+++ Excerpted passage

This tutorial covers three subtopics on local image operations. In general many standard opeations may be realized with python package functions (such as scipy). We also the cover the case of explicit implementation for exposition and for development and validation of new local functions.
Image procesing and computer vision opeartions may frequently be implemetned with available python packages. A simple example of image convolution is shown in the following.
import numpy as np
from v4 import vx
im = vx.Vx("uint8", [0, 6, 0, 4],1)
im.i[0][2] = 10
im.i[1][1] = 10
im.i[2][2] = 20
im.i[3][3] = 30
print(im.i)
[[ 0 0 10 0 0 0] [ 0 10 0 0 0 0] [ 0 0 20 0 0 0] [ 0 0 0 30 0 0]]
The basc VX image class may be created either from a v4 file or explicity as shown above. The structure element .i is the image data in a numpy array. im also contains the image metadata.
kernel = np.ones((3,3));
print(kernel);
[[1. 1. 1.] [1. 1. 1.] [1. 1. 1.]]
from scipy import ndimage
res = ndimage.convolve(im.i, kernel, mode='constant', cval=0.0)
print(res);
[[10 20 20 10 0 0] [10 40 40 30 0 0] [10 30 60 50 30 0] [ 0 20 50 50 30 0]]
from v4 import vd
vd.dispmvx(res, scale='table')

++++++

▶ **Exercise description**:
Give short answers to these questions about the tutorial on local image operations.
1. How many subtopics does the tutorial cover?
2. What does the structure element .i hold?
3. Which mode is passed to ndimage.convolve?

+++ Raw data

Si(001)-(2×1) with all other surface sites capped by H, reaction GeH4(g) → GeH3* + H* (dissociative adsorption) at neighbouring atoms of two dimers in one row (bare Si and bare Si), 2.36 nm² cell / rev-vdW-DF2//r2SCAN+rVV10 (remark: not checked against measurements) / adsorption energy before reaction (negative if bound): -0.37 eV / reaction energy (from the separated reactants to the product): -2.59 eV
amorphous SiO2 with 4.1 OH per nm², etch step (*O)3SiF + CH3F(g) → (*O)2SiF2 + *OCH3 (CH3F breaking the Si-O back bond), at the Si that starts bonded to F at 1.58, O at 1.60, O at 1.61 and O at 1.63 Å, whose 1.63 Å bond breaks, 1.45 nm² cell / HSE06-D3(BJ)//r2SCAN+rVV10 with a ωB97M-V cluster correction (remark: not checked against measurements; one patch of a glass that a learned potential made; one site of one small amorphous model; the reference surface relaxed to a lower form; the surface is metastable, as it has a lower form) / adsorption energy before reaction (negative if bound): -0.37 eV / reaction energy (from the separated reactants to the product): -1.42 eV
DFT results

Formula	Symmetry	Case	Theory	Calculated band gap [eV]
MgRhCo2C	P4/mmm, tetragonal	+0.75% biaxial strain in the (001) plane	r²SCAN	0.00
Ta2CuCo3Ni2	Cmmm	-	HSE12s	0.00
USbAsO6	-	2D form, +1% biaxial strain in its plane	HISS	4.62
ordered CuBTe0.25S0.25Se1.5	P1, triclinic	-	HSE06	2.24
Al2GeS	I-42d	-	TASK	1.96
Hf2V3Rh	R-3m, rhombohedral	-0.5% biaxial strain in the (0001) plane	vdW-DF2	0.00
cubic potassium magnesium trichloride	-	-	HSE06	5.76
GeSb2S4	I-4m2, tetragonal	-	optB88-vdW	0.00
TiPt	P4/nmm, tetragonal	-	PBEsol	0.00
Ag2HfS2Se	C2/m	-	HSE06	1.94
TaWMo2S8	Cm	-1.2% biaxial strain in the (100) plane	GFN1-xTB (tight binding)	0.00
CrMoP2	P-6m2, hexagonal	P-6m2 order with 12% unlike pairs	HSEsol	0.00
First-principles data

crystal; space group; system; method; result
W2S3Se; -; sheet; DFT-PBE; "length of lattice vector a 3.219 Å; lattice constant b 5.569 Å; mean nearest-neighbour (NN) spacing 2.438 Å; thickness d from the bottommost to the topmost atom 3.302 Å"
ZnSnPAs; #156; -; DFT-PBEsol; "length of lattice vector a 4.033 Å; unit cell dimension c 6.707 Å; volumetric mass density 5.098 g/cm3; mean nearest-neighbour (NN) spacing 2.450 Å"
Computed values

N at an interstitial site (N_i) in Y2PtGe (P21/m) was studied in r2SCAN, where its E_b of one added N atom equals 0.84 eV, its volume occupied by a single inserted N atom equals 9.6 Å^3 and its change in total cell magnetisation on addition of one nitrogen atom equals 0.00 Bohr magnetons.
Within r2SCAN, NbMo (Pm-3m) is found to have a V/N of 16.7 Å^3/atom.
Within r2SCAN, RuIn3 (P42/mnm) is found to have a shear modulus G of 54 GPa and a Young modulus of 135 GPa.
Within a fit to the RPA's screening (on r²SCAN's bands), inverse spinel Mg2SnO4 (Imma) is found to have a range-separation parameter of the model dielectric function of 1.40 Å⁻¹.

Ba3P6O6N8 (space group P-3)
functional: hybrid DFT (HSE06)
E$_{f}$: -1.69 eV per atom

Ho$_{6}$CoTe$_{2}$ (space group #38)
functional: DFT (r2SCAN)
E$_{f}$: -0.73 eV per atom

Pb3V2O8 (space group P21/c)
functional: hybrid DFT (HSE06)
E$_{f}$: -1.92 eV per atom
measured: formation enthalpy = -2374 kJ/mol (298 K)

Zr$_{2}$TaTe$_{6}$ (space group #12)
functional: r2SCAN+D4
E$_{f}$: -0.82 eV per atom

Cu$_{2}$GaAlS$_{4}$ (space group #82)
functional: DFT (r2SCAN)
E$_{f}$: -0.84 eV per atom

HfZrO$_{4}$ (space group #14)
functional: SCAN
E$_{f}$: -3.73 eV per atom

NaNiPt$_{2}$O$_{6}$ (space group #12)
functional: DFT (r2SCAN)
E$_{f}$: -0.97 eV per atom

HgZn$_{7}$Ge$_{8}$Te$_{8}$O$_{48}$ (space group #149)
functional: r2SCANh
E$_{f}$: -1.40 eV per atom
Calculated properties

compound, space group, case, theory, calculated smallest direct gap [eV]
PbCdSSe, P63mc, -0.75% uniaxial strain along [0001], WC, 1.093
ordered CuIn₀.₅Al₀.₅O₂, "P3̄m1, no. 164", under biaxial strain of +3% in the (101̄0) plane, RPBE, 1.175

First-principles data

Calculations on CaPt$_{12}$B$_6$ (space group R-3m, rhombohedral) with r2SCAN yield a density of states at the Fermi level with spin-orbit coupling of 0.31 per eV per atom and a cohesive energy per atom with spin-orbit coupling (SOC) of 5.59 eV/atom.

With r2SCAN, we obtain for HfNi$_6$Ge$_4$ (space group P-6m2, hexagonal) an optical reflectivity R at 450 nm of 45 %, an optical reflectivity R at 550 nm of 51 %, an optical reflectivity R at 633 nm of 52 % and an optical reflectivity R at 650 nm of 52 %.

Calculations on YPo (space group Fm-3m, cubic) with r2SCAN+rVV10 (remark: One compound that might be among its lowest competing phases, Y8Po3 (structure by analogy, space group C2/m, with 44 atoms in its primitive cell), went uncalculated, so the energy above the hull may be too low) yield a distance to the convex hull of 79 meV per atom.

With r2SCAN+rVV10, we obtain for C$_{13}$H$_{12}$BF$_2$N$_3$ (space group P-1, triclinic) a hole mass 4° off the a-axis of 2.0 m_0 and a hole mass 10° off [01−1] of 24 m_0.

AgBSe₂ (P1̄), (011̄) facet, outermost layer Se, subsurface Ag, from the bulk band edges; HSE06; E_vac − E_CBM: 3.74 eV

First-principles data

At the r2SCAN level, monoclinic ordered Cd0.4Zn0.6O (space group C2, No. 5) shows a magnetic moment of 0.0 Bohr magnetons per atom.

According to r2SCAN, tetragonal Ti5W3In2 intermetallic (space group P4/m, No. 83) has a magnetic moment of 0.0 Bohr magnetons per atom.

According to r2SCAN, Fe6H (space group P4/mmm) has a magnetic moment of 2.2 Bohr magnetons per atom.

At the r²SCAN+U level, AgNiFe4F15 (space group P21/m) shows a magnetic moment of 0.0 Bohr magnetons per atom.

At the r²SCAN+rVV10 level, monoclinic calcium hafnium arsenide Ca4HfAs4 (space group C2/c, No. 15) shows a magnetic moment of 0.0 Bohr magnetons per atom.

At the r²SCAN+rVV10 level, tetragonal yttrium nickel titanium sulfide YNiTiS5 (space group P4/nmm, No. 129) shows a magnetic moment of 0.0 Bohr magnetons per atom.

According to r²SCAN+rVV10, In2SnO5 (space group Pnma) has a magnetic moment of 0.0 Bohr magnetons per atom.

At the r2SCAN level, orthorhombic lutetium molybdenum germanide LuMoGe (space group Pnma, No. 62) shows a magnetic moment of 0.0 Bohr magnetons per atom.

At the r²SCAN+rVV10 level, ZnGaSe2 (space group Cmc21) shows a magnetic moment of 0.0 Bohr magnetons per atom.

At the r²SCAN+U level, orthorhombic AgCuFeCrO4 (space group Pmc21, No. 26) shows a magnetic moment of 0.0 Bohr magnetons per atom.

At the r2SCAN level, Hf5MoN6 (space group C2/m) shows a magnetic moment of 0.0 Bohr magnetons per atom.

At the r2SCAN level, spinel ZnCo2S4 shows a magnetic moment of 0.0 Bohr magnetons per atom.

According to r²SCAN+rVV10, orthorhombic MgAlPO (space group Pna21, No. 33) has a magnetic moment of 0.0 Bohr magnetons per atom.

At the r²SCAN+rVV10 level, rhombohedral potassium yttrium selenide KYSe2 (space group R-3m, No. 166) shows a magnetic moment of 0.0 Bohr magnetons per atom.

At the r²SCAN+rVV10 level, H-form P4O10 shows a magnetic moment of 0.0 Bohr magnetons per atom.

At the r2SCAN level, Co3Ni3C (space group P-3m1) (remark: the magnetic order is undecided) shows a magnetic moment of 1.1 Bohr magnetons per atom.

At the r²SCAN+rVV10 level, Sn3S4 (space group C2/m) shows a magnetic moment of 0.0 Bohr magnetons per atom.

According to r2SCAN, orthorhombic barium gallium titanium nitride Ba3GaTiN4 (space group Cmcm, No. 63) (remark: the magnetic order is undecided) has a magnetic moment of 0.1 Bohr magnetons per atom.

According to r2SCAN, tetragonal barium titanium tantalum oxide Ba4TiTa3O12 (space group P4/mmm, No. 123) has a magnetic moment of 0.0 Bohr magnetons per atom.

At the r2SCAN level, Fe5GeSi4 (space group P-3m1) shows a magnetic moment of 0.0 Bohr magnetons per atom.

At the r²SCAN+rVV10 level, CuTaWO7 (space group C2/c) shows a magnetic moment of 0.0 Bohr magnetons per atom.

According to r²SCAN+U, monoclinic nickel chromium zirconium oxide NiCr2ZrO6 (space group Pc, No. 7) has a magnetic moment of 0.1 Bohr magnetons per atom.

According to r2SCAN, Co3Si (space group Fm-3m) has a magnetic moment of 1.1 Bohr magnetons per atom.

At the r2SCAN level, orthorhombic titanium cobalt boride TiCoB (space group Pnma, No. 62) shows a magnetic moment of 0.0 Bohr magnetons per atom.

Calculated properties

When rock-salt CsBr (Fm-3m) ((001) in-plane biaxial strain of -3%) is calculated with DFT (PBE) (remark: without LO-TO splitting), the highest zone-center phonon is 81 cm⁻¹. In the lab, unstrained CsBr (Pm-3m) shows a highest zone-centre phonon of 76.39 cm⁻¹ (measured phonon dispersion).
We ran rev-vdW-DF2 on AsI3 (R-3) (at 1 GPa) (remark: without LO-TO splitting) and found that its highest zone-center phonon is 198 cm⁻¹. As measured, AsI3 (R-3) at ambient pressure has a highest zone-centre phonon of 216 cm⁻¹ (solid-state vibrational spectra).
When InGaAlAs3 (Cm) is calculated with PBE+D3 (remark: without LO-TO splitting), the highest zone-center phonon is 346 cm⁻¹.
We ran rigid-ion Morse (force field) on SnGeSi2O8 (C2) (remark: without LO-TO splitting) and found that its highest zone-center phonon is 1069 cm⁻¹.
We ran DFT-LDA on RbCaF3 (Pm-3m) (remark: without LO-TO splitting) and found that its highest zone-center phonon is 456 cm⁻¹.
We ran PET-MAD-S 1.6 (machine-learned potential) on SnC9Si6 (P3m1) (remark: without LO-TO splitting) and found that its highest zone-center phonon is 1239 cm⁻¹.
When InAlSb2 (P3m1) is calculated with PET-OMat-S (machine-learned potential) (remark: without LO-TO splitting), the highest zone-center phonon is 290 cm⁻¹.
We ran DFT-LDA on TiN (-4.5% equibiaxial strain in (001), other strain components zero) (remark: without LO-TO splitting) and found that its highest zone-center phonon is 706 cm⁻¹.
First-principles data

At the PBEsol level, substitutional Cu in face-centered cubic Au (1 in 27) (remark: doubtful) shows a mean density of states in a window of roughly ±0.4 eV centred on E_F of 0.261 states/eV per atom.
At the PBE level, ScInAlBP₄ (Cm) (remark: doubtful: it includes the strain energy of another functional's geometry) shows a ΔE_f of -0.31 eV/atom.
According to r2SCAN, ordered W₁.₅Mo₀.₅Ru (Amm2) has a computed E_gap of 0.00 eV.
According to PBE, the (001) face of FeB (iron boride) (Pnma) (4.0 Å film) (remark: doubtful: it includes the strain energy of another functional's geometry) has a specific surface energy of 2.67 J m-2.
At the PET-OMAD-S (machine-learned potential) level, Ga₃PAsSb (Imm2) shows a G_Hill of 35.13 GPa, a VRH-averaged elastic modulus E of 88.88 GPa, a ν_VRH of 0.265, a Vickers hardness (empirical model) of 5.305 GPa, an isotropic aggregate V_P of 4.628 km/s and a polycrystalline shear wave velocity of 2.617 km/s.
According to PBEsol, substitutional Ga on the Ge site (site 1 of 2) in HfZrGe₂O₈ (C2) (1 in 4) (remark: doubtful: it relaxed to a cell whose proportions differ from the given one's by over 8%) has a net spin magnetisation per cell of 1 μB and a largest local magnetic moment (spin contribution) of 0.095 μB.
At the PBEsol level, NiAs-type AlAs (P6₃/mmc) (remark: doubtful) shows a mean density of states in a window of roughly ±0.4 eV centred on E_F of 0.220 states/eV per atom.
According to HSE06@PBE, an atomically thin sheet of BN (P6̄m2) (2 layers) (remark: doubtful) has a CBM depth below vacuum of 0.96 eV. In the lab, BN (cubic, F-43m) shows an electron affinity of -0.3 eV.
According to HSE06, the (11-20) surface of Mg4SiGe (R-3m) (6.7 Å film) (remark: doubtful: the step to a band edge, which was taken from another method's bands, may not hold here) has a computed E_gap of 0.00 eV.
At the PET-MAD-S 1.6 (machine-learned potential) level, Pb2Ge2SeS2Te3 (Cm) shows a frequency of the highest optical mode at Γ in the computed cell of 330.4 cm^-1.
According to r2SCAN, substitutional P on the S site (site 3 of 4) in WMo₃S₄Te₄ (P3m1) (1 in 16) (remark: doubtful: it includes the strain energy of another functional's geometry) has an energy of substitution of 1.35 eV.
At the LDA level, a neutral missing Al atom (site 2 of 4) in Ga₄Al₄P₇As (P3m1) (48-atom cell) (remark: doubtful: the moment doesn't fit the electron count, so bands are partly filled on this k-mesh) shows a net spin magnetisation per cell of 0.887 μB and a largest local magnetic moment (spin contribution) of 0.183 μB.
Computed values

B-for-Si substitution at the (114)[11̄0] symmetric tilt grain boundary in MoSi₂ with the C11b structure (solute at the Si site with the most free volume, 1 atom per 0.81 nm²) was studied in r²SCAN (remark: not checked against measurements; the solute relaxes over 1 Å off that site), where its ΔE_seg from a substitutional site in bulk MoSi₂ (negative = attractive) equals -0.69 eV.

Computed values

gold zinc germanide Au₂ZnGe (Fm3̄m)
functional: DFT (PBEsol)
formation energy: 0.02 eV/atom

strontium peroxide (C2/c)
functional: DFT (PBEsol)
formation energy: -2.00 eV/atom
experimental value: SrO2 (I4/mmm): formation enthalpy -633.6 kJ/mol (298 K, Kubaschewski thermochemical tables)

GaIn₃P₂Sb₂ (R3m)
functional: hybrid DFT (HSE06)
formation energy: -0.25 eV/atom

Ti3Cu4Si2 (P-62m)
functional: MACE-MPA-0 (machine-learned potential)
formation energy: -0.40 eV/atom

CdSSe₂TeZn₃ (Cm)
functional: DFT (PBEsol)
formation energy: -0.58 eV/atom

MoS₃SnTe (P3m1)
functional: HSE06+D3(BJ)
formation energy: -0.47 eV/atom

TaTiMo₁₀ intermetallic (P1̄)
functional: AM05
remark: doubtful: it includes the strain energy of another functional's geometry
formation energy: -0.10 eV/atom

Y4AlGaN6 (C2/m)
functional: PET-OMat-S (machine-learned potential)
formation energy: -1.23 eV/atom

lithium silver gallium sulfide LiAgGa₂S₄ (I4̄)
functional: DFT (PBEsol)
formation energy: -0.79 eV/atom

RbKCaO2 (I4mm)
functional: DFT (r2SCAN)
formation energy: -1.41 eV/atom

MoPdGa intermetallic (P6̄m2)
functional: RPA@r²SCAN
formation energy: -0.13 eV/atom

MoIr₂Cu intermetallic (P4/mmm)
functional: hybrid DFT (HSE06)
formation energy: -0.09 eV/atom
formula; space group; case; functional; remark; formation energy from the elements [eV atom⁻¹]; experiment
CoNiTe4; P-3m1; 1/1 SL; DFT-PBE; doubtful: it includes the strain energy of another functional's geometry; -0.20; -
PdPb4; Ccce; -; DFT-PBE; -; -0.11; -
CdSO4; Cmcm; -; DFT (LDA); doubtful: it includes the strain energy of another functional's geometry; -1.68; CdSO4 (Pmn21): formation enthalpy = -935 kJ/mol (298 K)
ZrAsBr; -; nanosheet; PBE+D3(BJ); -; -0.90; -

Computed values

With WC, we obtain for AlPS2Se2 (space group C2) an electron band mass of 0.59 mₑ.
Calculations on HfIr2Mg (space group Fm-3m) with SOGGA11 yield an average volume per atom of 16.3 Å³ per atom.
With HSE06+D3, we obtain for gold monosulfide (space group C2/m) (biaxially strained by -1.5% in the (100) plane) a longest Au bond length in the first coordination shell of 2.346 Å and a perpendicular strain ε_⊥ along the (100) normal of 1.964 %.
With r²SCAN, we obtain for Ru7Ir (space group Cmm2) a DOS near E_F (about ±0.2 eV) of 0.753 states/eV per atom.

DFT results

Sn2 Zr3 [P4/mbm] was studied in DFT-r2SCAN, where its mean Bader charge (Zr) equals 1.05 e and its mean Bader charge (Sn) equals -1.57 e.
formula	symmetry	system	functional	shear modulus (VRH average) [GPa]	Young's modulus (Voigt–Reuss–Hill average) [GPa]	Hill-averaged Poisson ratio	aggregate compressional wave velocity V<sub>P</sub> [km/s]	speed of sound (shear waves, polycrystal) [km/s]	Debye temperature from elastic constants [K]
NiCoPtIr<sub>3</sub>	Pc, monoclinic	SL with (m, n) = (2, 2)	PET-OMat-S (machine-learned potential)	101.2	269.0	0.330	4.718	2.377	331.2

++++++

▶ **Answer space**:
1. Three.
2. The image data in a numpy array.
3. The mode is 'constant'.